Igwezu has returned to his village after his brother seduced and kept his wife and he has lost all of his money having gone in debt to his brother.
Climax
Igwezu questions Kadiye with a barber's blade on his chin to determine if he has tampered with his sacrifices and blessings for wealth and marriage, and finds out he has. Igwezu must leave the swamp as the people of the village will come after him once they find out he threatened the priest.
Foreshadowing
Alu believing her son is dead foreshadows the truth that her son has died a death to his soul as he has betrayed his brother and family.
Kadiye's figure foretells something sinister about him.
Understatement
It is understated as to what exactly Kadiye did to Igwezu which caused him to lose the blessing of his marriage.
Allusions
The play has an allusion to capitalism, greed and corruption being chosen over family, values and morality.
Imagery
The image of Kadiye on the swivel chair Igwezu bought for his father.

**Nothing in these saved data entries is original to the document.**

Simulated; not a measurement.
{"formula": "BaAg2GeSe2S2", "space_group": "C2", "property": "electric field gradients and quadrupole couplings", "method": {"name": "r²SCAN+rVV10", "program": "dft", "known_error": "In our tests on 74 crystals, 83 quadrupole couplings of various elements lay typically 10% from the measured ones, and within 25% four times in five, though small ones can be far off."}, "notes": ["The gradients are for atoms at rest. Vzz is the tensor's principal value of largest size. A coupling is the size of eQVzz/h, for the isotope's tabulated quadrupole moment Q (Stone, IAEA, INDC(NDS)-0833, 2021).", "The remaining notes are on the crystal's structure and ground state.", "r²SCAN+rVV10 puts Cu's and Ag's filled d levels too high, so such a compound's gap is typically 0.6 to 1.1 eV too narrow, and can close."], "values": {"sites": {"Ag": {"Vzz_1e21_V_per_m2": -12.7, "asymmetry": 0.63}, "Ba": {"Vzz_1e21_V_per_m2": -3.52, "asymmetry": 0.22, "isotope": "137Ba", "quadrupole_coupling_size_MHz": 20.1, "highest_NQR_line_MHz": 10.1}, "Ge": {"Vzz_1e21_V_per_m2": 1.69, "asymmetry": 0.27, "isotope": "73Ge", "quadrupole_coupling_size_MHz": 8.03, "highest_NQR_line_MHz": 1.33}, "Se": {"Vzz_1e21_V_per_m2": 28.7, "asymmetry": 0.68}, "S": {"Vzz_1e21_V_per_m2": 12.6, "asymmetry": 0.68, "Vzz_axis": "towards a neighbouring Ge", "isotope": "33S", "quadrupole_coupling_size_MHz": 21.2, "highest_NQR_line_MHz": 11.4}}}, "structure": {"cell": {"a": 10.664, "b": 6.895, "c": 7.103, "beta": 130.57}, "sites": [["Ag", "4c", 0.1914, 0, 0.6772], ["Ba", "2a", 0, 0.9782, 0], ["Ge", "2b", 0, 0.5046, 0.5], ["Se", "4c", 0.1553, 0.3035, 0.8532], ["S", "4c", 0.1634, 0.6864, 0.4805]], "relaxed_in": "r²SCAN+rVV10", "starting_structure": "a calculated one from the Open Quantum Materials Database"}, "ground_state": {"method": "r²SCAN+rVV10", "program": "dft", "energy_above_hull_meV_per_atom": 4, "magnetic_order": "none"}, "notes_on_the_results": {"notes": ["By Löwdin's projections, S's p orbital along the axis of Vzz holds 1.32 electrons, and the two across it 1.71 each on average. These counts move charge from anions to cations, so they compare only between sites with like neighbours, and to about 0.03 electron. In our tests such counts followed large changes of a gradient, but not always those of about 10%."]}, "run_times": {"this_property": ["r²SCAN+rVV10 single point with electric field gradients (8 atoms, 192 k-points): 31 s on 4 vCPUs (AMD EPYC).", "r²SCAN+rVV10 single point (8 atoms, 192 k-points): 41 s on 4 vCPUs (AMD EPYC).", "Together these used 4.8 vCPU-minutes."]}}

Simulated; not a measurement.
{"formula": "HgBeS2", "space_group": "I-42d", "property": "band gap", "method": {"name": "HSE06, without phonons or spin–orbit coupling, but for the values that name the coupling", "program": "dft", "known_error": "In our tests on 150 semiconductors to which it gave 1 to 4 eV, HSE06 missed the measured gap by 0.3 eV on average, and was up to about 1 eV too narrow in ionic ones."}, "notes": ["The change that spin–orbit coupling makes to the gap is from HSE06 made self-consistent with it."], "structure": {"cell": {"a": 5.481, "c": 10.228}, "sites": [["Hg", "4a", 0, 0, 0], ["Be", "4b", 0, 0, 0.5], ["S", "8d", 0.3182, 0.25, 0.125]], "relaxed_in": "r²SCAN", "starting_structure": "a calculated one from the Alexandria database"}, "values": {"band_gap_eV": 2.49, "gap_type": "direct", "valence_top_at": "Γ", "conduction_bottom_at": "Γ", "least_direct_gap_eV": 2.49, "band_gap_with_spin_orbit_eV": 2.49, "least_direct_gap_with_spin_orbit_eV": 2.49}, "ground_state": {"method": "r²SCAN", "program": "dft", "energy_above_hull_meV_per_atom": 45, "band_gap_eV": 1.89, "band_gap_with_spin_orbit_eV": 1.88, "magnetic_order": "none"}, "run_times": {"this_property": ["HSE06 single point with band energies (8 atoms, 75 k-points, bands at 1 k-point): 17 s on 16 vCPUs (AMD EPYC).", "HSE06 single point (8 atoms, 3×3×3 k-mesh): 5 s on 16 vCPUs (AMD EPYC).", "HSE06+SOC single point (8 atoms, 3×3×3 k-mesh): 26 s on 16 vCPUs (AMD EPYC).", "Together these used 13 vCPU-minutes."]}}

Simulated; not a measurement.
{"formula": "Rb2Y2PuS6", "space_group": "C2/m", "property": "band gap", "method": {"name": "HSE06, without phonons or spin–orbit coupling", "program": "dft", "known_error": "We have no test on such magnets, and in our tests on four magnetic dioxides of actinides HSE06 missed the measured gap by 0.3 eV on average."}, "notes": ["Whether the gap is direct is judged in the zone of the magnetic cell, which is twice as large as the crystal's primitive cell and folds its bands.", "Spin–orbit coupling, which is left out, splits a partly filled f shell, and may change this gap markedly.", "The remaining notes are on the crystal's structure and ground state.", "A partly filled 5f shell has several states in r²SCAN, and a calculation can end in one that is up to 0.1 eV per atom above the lowest, with another gap and another ranking of the magnetic orders.", "r²SCAN puts the filled 5f levels of plutonium too high and the empty ones too low, so the real gap may be much wider than r²SCAN's.", "r²SCAN+rVV10 can choose the wrong magnetic order, or give one to a crystal that really has none."], "caution": "The crystal's structure or ground state is in some doubt; see the notes after the results.", "values": {"band_gap_eV": 2.18, "gap_type": "indirect", "least_direct_gap_eV": 2.24, "band_gap_with_spin_orbit_eV": null}, "structure": {"cell": {"a": 6.92, "b": 12.022, "c": 8.089, "beta": 106.95}, "sites": [["Rb", "4g", 0, 0.1687, 0], ["Y", "4h", 0, 0.3337, 0.5], ["Pu", "2c", 0, 0, 0.5], ["S", "4i", 0.2626, 0, 0.3113], ["S", "8j", 0.2267, 0.165, 0.6885]], "relaxed_in": "r²SCAN+rVV10", "starting_structure": "a calculated one from the Alexandria database"}, "ground_state": {"method": "r²SCAN+rVV10", "program": "dft", "energy_above_hull_meV_per_atom": 22, "band_gap_eV": 0.91, "band_gap_with_spin_orbit_eV": 0.83, "magnetic_order": "antiferromagnetic"}, "notes_on_the_results": {"notes": ["HSE06 with spin–orbit coupling isn't set up here for magnets. The change that the coupling makes in r²SCAN+rVV10 would leave a gap of 2.10 eV, but what it does to this partly filled shell there needn't hold in HSE06.", "The remaining notes are on the crystal's structure and ground state.", "The ground state's moments on plutonium are the spins alone, without the orbital moments that spin–orbit coupling brings. The real moments on plutonium, and their order, may be quite different, or they may vanish.", "In its magnetic order, a distortion strains the crystal by up to 0.4% and shifts atoms by up to 0.01 Å, which is averaged out in the structure that is given."]}, "run_times": {"this_property": ["HSE06 single point with band energies, 2 runs (22 atoms, 18 k-points, bands at 6 k-points, spin-polarised): 15 to 25 min each on 32 vCPUs.", "PBEsol+U single point, 2 runs (22 atoms, 6 k-points, spin-polarised): 17 to 56 s each on 4 vCPUs (Intel Xeon).", "PBEsol+U search for the lowest filling of the orbitals (22 atoms, 6 k-points, spin-polarised, light settings): 2.4 min on 4 vCPUs (Intel Xeon).", "Together these used 21 vCPU-hours."]}}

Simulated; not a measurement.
{"formula": "RhTi6N4", "space_group": "Cmcm", "property": "orbital make-up of the electronic states", "method": {"name": "r²SCAN, with Löwdin's projections of the states", "program": "our DFT code", "known_error": "In our tests on 61 crystals, our DFT code and VASP agreed within 0.05 eV on a centre and 1 point on a share nine times in ten, but another choice of orbitals often changes a share by 10 to 60% of itself, and typically moves a centre by 0.1 eV, or by 0.3 for an early metal's d and 0.7 for a metal's p."}, "notes": ["Our DFT code projects the states on free atoms' orbitals, made orthogonal by Löwdin's method, and our own script averages over energy, so counts and shares are approximate.", "A shell's centre is the mean energy of the middle 80% of its filled states, over all its element's atoms, and its marks are the means around their 10% and 90% points. Its count includes its share of the bonds, so a formally empty shell has one too.", "What a shell has below the lowest energy that is counted, as in the 2s bands of N, O and F, is left out, so its count can be short.", "Energies are from the Fermi level, and states are counted down to −12 eV. A shell may have gaps between its marks, so its centre is a mean and needn't be a level. Weight in a distant band can pull a mark far out, and the centre too.", "Densities of states are of both spins, and are converged to about 5%, except beside narrow peaks and in dips. Those at the Fermi level are averaged over about 0.1 eV, so beside a steep edge they take in its tail.", "The rest of the states lies in shells that aren't named, such as most elements' outer s, or in no orbital, as between the atoms. Most metals' empty p shells aren't projected on, so their neighbours' counts and shares take in part of that weight."], "values": {"filled_shells": {"Rh 4d": {"electrons_per_atom": 8.3, "centre_eV": -3.38, "lower_mark_eV": -4.5, "upper_mark_eV": -2.1}, "Ti 3d": {"electrons_per_atom": 2.6, "centre_eV": -3.05, "lower_mark_eV": -6.2, "upper_mark_eV": -0.4}, "N 2p": {"electrons_per_atom": 4.2, "centre_eV": -5.45, "lower_mark_eV": -6.9, "upper_mark_eV": -3.9}}, "states_at_the_fermi_level_per_eV_per_atom": 0.5, "mean_states_per_eV_per_atom_in_ranges_from_the_fermi_level": {"−1.5 to 0 eV": 0.47, "−0.3 to 0 eV": 0.47, "0 to 0.3 eV": 0.45, "0 to 1.5 eV": 0.67}, "shares_at_the_fermi_level_percent": {"Ti 3d": 81, "Rh 4d": 8, "N 2p": 6, "the rest": 6}, "states_at_the_fermi_level_per_eV_per_atom_of_its_element": {"Rh 4d": 0.42, "Ti 3d": 0.74, "N 2p": 0.08}}, "structure": {"cell": {"a": 3.01, "b": 10.268, "c": 16.006}, "sites": [["Rh", "4c", 0, 0.1656, 0.25], ["Ti", "4a", 0, 0, 0], ["Ti", "4c", 0, 0.8566, 0.25], ["Ti", "8f", 0, 0.2778, 0.0784], ["Ti", "8f", 0, 0.4618, 0.6488], ["N", "8f", 0, 0.0929, 0.62], ["N", "8f", 0, 0.3626, 0.5392]], "relaxed_in": "r²SCAN", "starting_structure": "a calculated one from the Alexandria database"}, "ground_state": {"method": "r²SCAN", "program": "our DFT code", "energy_above_hull_meV_per_atom": 28, "magnetic_order": "none"}, "notes_on_the_results": {"notes": ["Within 1.5 eV of the Fermi level the density of states, per eV and atom and averaged over about 0.1 eV, is highest (0.97) at +1.20 eV. Within 1.5 eV of the Fermi level it is lowest (0.31) at −0.65 eV."]}, "run_times": {"this_property": ["Our DFT code, r²SCAN single point with density of states (22 atoms, 432 k-points, 2,116-point k-mesh for the density of states): 2.3 min on 16 vCPUs (Intel Xeon)."]}}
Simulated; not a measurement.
{"formula": "SrLaIn4", "space_group": "Imm2", "property": "Bader charges", "method": {"name": "r²SCAN, with Bader's analysis of the density", "program": "our DFT code", "known_error": "In our tests on over 100 crystals, our DFT code's and VASP's mean charges of an element differed by 0.01 e in the median, and by about 0.3 e at most, in perchlorates, where our DFT code's match a calculation with all the electrons."}, "notes": ["A Bader charge is not an oxidation state: in a salt it's usually smaller, and in an alloy it also counts how the atoms share the space.", "Our own script averages the atoms' charges, and gives any maximum of the density on a bond between two like atoms of a non-metal or metalloid to those atoms.", "Electrons between the atoms, as in an electride, count as an atom's unless the density has a maximum there."], "values": {"mean_charges_e": {"Sr": 1.31, "La": 1.31, "In": -0.65}, "mean_basin_volumes_Å3": {"Sr": 20.9, "La": 27.2, "In": 31.6}}, "structure": {"cell": {"a": 4.861, "b": 7.844, "c": 9.163}, "sites": [["Sr", "2a", 0, 0, 0], ["La", "2b", 0, 0.5, 0.1105], ["In", "4d", 0, 0.1954, 0.3977], ["In", "4d", 0, 0.3062, 0.719]], "relaxed_in": "r²SCAN", "starting_structure": "a calculated one from the Alexandria database"}, "ground_state": {"method": "r²SCAN", "program": "our DFT code", "energy_above_hull_meV_per_atom": 39, "magnetic_order": "none"}, "run_times": {"this_property": ["Our DFT code, r²SCAN single point with Bader charges (6 atoms, 576 k-points): 32 s on 4 vCPUs (AMD EPYC)."]}}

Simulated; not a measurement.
{"formula": "Pd5InAl", "space_group": "P4/mmm", "property": "relaxed structure and formation energy", "method": {"name": "r²SCAN", "program": "dft", "known_error": "On alloys and other crystals with few anions or none in our tests, it missed measured formation enthalpies by 0.05 eV per atom and volumes by 1.5% on average. Its competing phases and elements may have used any of our builds. Put on one zero, their energies agreed within 0.13 meV per atom in nine of ten, but about one magnetic run in fifty ended in another state."}, "notes": ["A learned potential took the relaxation's first steps, and DFT finished it. No distortion of lower symmetry was looked for, except any that an order of spins or orbitals brings, so the crystal may be unstable against one.", "The hull is built from a list of measured and predicted phases of these elements, in the same method. Most of those were relaxed by a learned potential and then loosely by DFT, which in a few left the potential's cell as it was.", "In our tests the cohesive energies of 22 transition metals missed by 0.4 eV per atom on average, and a compound carries its elements' errors in proportion.", "The states at the Fermi level are averaged over about 0.1 eV.", "A label such as Pd1 counts that element's sites, in the structure's order.", "The formation energy is relative to fcc Pd (ferromagnetic in r²SCAN, unlike the real metal; the moments lower that metal by about 10 meV per Pd atom), tetragonal In and fcc Al.", "Our list of phases has no other structure of this formula, so none was compared."], "structure": {"cell": {"a": 4.082, "c": 6.75}, "sites": [["Pd", "1a", 0, 0, 0], ["Pd", "4i", 0, 0.5, 0.2873], ["In", "1c", 0.5, 0.5, 0], ["Al", "1b", 0, 0, 0.5]], "relaxed_in": "r²SCAN", "before_relaxation": {"source": "a calculated one from the Alexandria database", "space_group": "P4/mmm", "cell": {"a": 4.131, "c": 6.79}, "sites": [["Pd", "1a", 0, 0, 0], ["Pd", "4i", 0, 0.5, 0.287], ["In", "1c", 0.5, 0.5, 0], ["Al", "1b", 0, 0, 0.5]]}}, "values": {"formation_energy_eV_per_atom": -0.555, "energy_above_hull_meV_per_atom": 87, "cohesive_energy_eV_per_atom": 4.34, "band_gap_eV": 0.0, "states_at_fermi_level_per_eV_per_atom": 0.31, "unenhanced_sommerfeld_coefficient_mJ_per_K2_per_mol_of_atoms": 0.73, "density_g_per_cm3": 9.95, "volume_Å3_per_atom": 16.07, "magnetic_order": "none", "dimensions_of_bonding": 3, "is_polar": false, "nearest_neighbours_Å": {"Pd–Al": 2.5, "Pd–In": 2.82, "Pd–Pd": 2.82}, "neighbours": {"Pd1": "8 Pd at 2.82 Å and 4 In at 2.89 Å [cuboctahedron]", "Pd2": "2 Al at 2.50 Å (110° apart), 7 Pd (2 at 2.82, 1 at 2.87 and 4 at 2.89 Å) and 2 In at 2.82 Å", "In": "12 Pd (8 at 2.82 and 4 at 2.89 Å) [cuboctahedron]", "Al": "8 Pd at 2.50 Å [cube]"}, "lowest_mixture_of_other_formulas": [{"formula": "Pd3In", "space_group": "I4/mmm", "share_of_atoms": 0.571, "formation_energy_eV_per_atom": -0.503, "structure_is_from": "the Materials Project"}, {"formula": "Pd2Al", "space_group": "Pnma", "share_of_atoms": 0.429, "formation_energy_eV_per_atom": -0.828, "structure_is_from": "the Materials Project"}], "energy_above_that_mixture_meV_per_atom": 87}, "notes_on_the_results": {"notes": ["No lower state came from starting with parallel spins."]}, "run_times": {"relaxation_and_ground_state": ["The learned potential PET-MAD, first guess at the structure, which DFT may not use (7 atoms): 10 s on 4 vCPUs (Intel Xeon).", "r²SCAN single point, 5 runs (7 atoms): from 9 s (294 k-points, light settings) to 17 s (720 k-points) on 4 vCPUs (Intel Xeon), summing to 59 s.", "r²SCAN relaxation (7 atoms, 384 k-points, 7 steps): 20 s on 4 vCPUs (Intel Xeon).", "r²SCAN relaxation (7 atoms, 720 k-points, 6 steps): 13 s on 16 vCPUs (Intel Xeon).", "r²SCAN single point with band energies (7 atoms, 384 k-points, bands at 193 k-points): 12 s on 4 vCPUs (Intel Xeon).", "Together these used 10 vCPU-minutes."]}}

The imagery of the deep darkness of the night that Igwezu must head into in order to escape persecution from the villagers.
Paradox
Alu believe her son is dead, but he is alive. Paradoxically, though he is alive he has died a different death as his morality has been corrupted and died and this is the death his mother feels.
Parallelism
Igwezu leaving his family at the end of the play parallels how his brother left nearly a decade earlier and never returned.
Personification
Kadiye becomes the personification of corruption through the power of religion.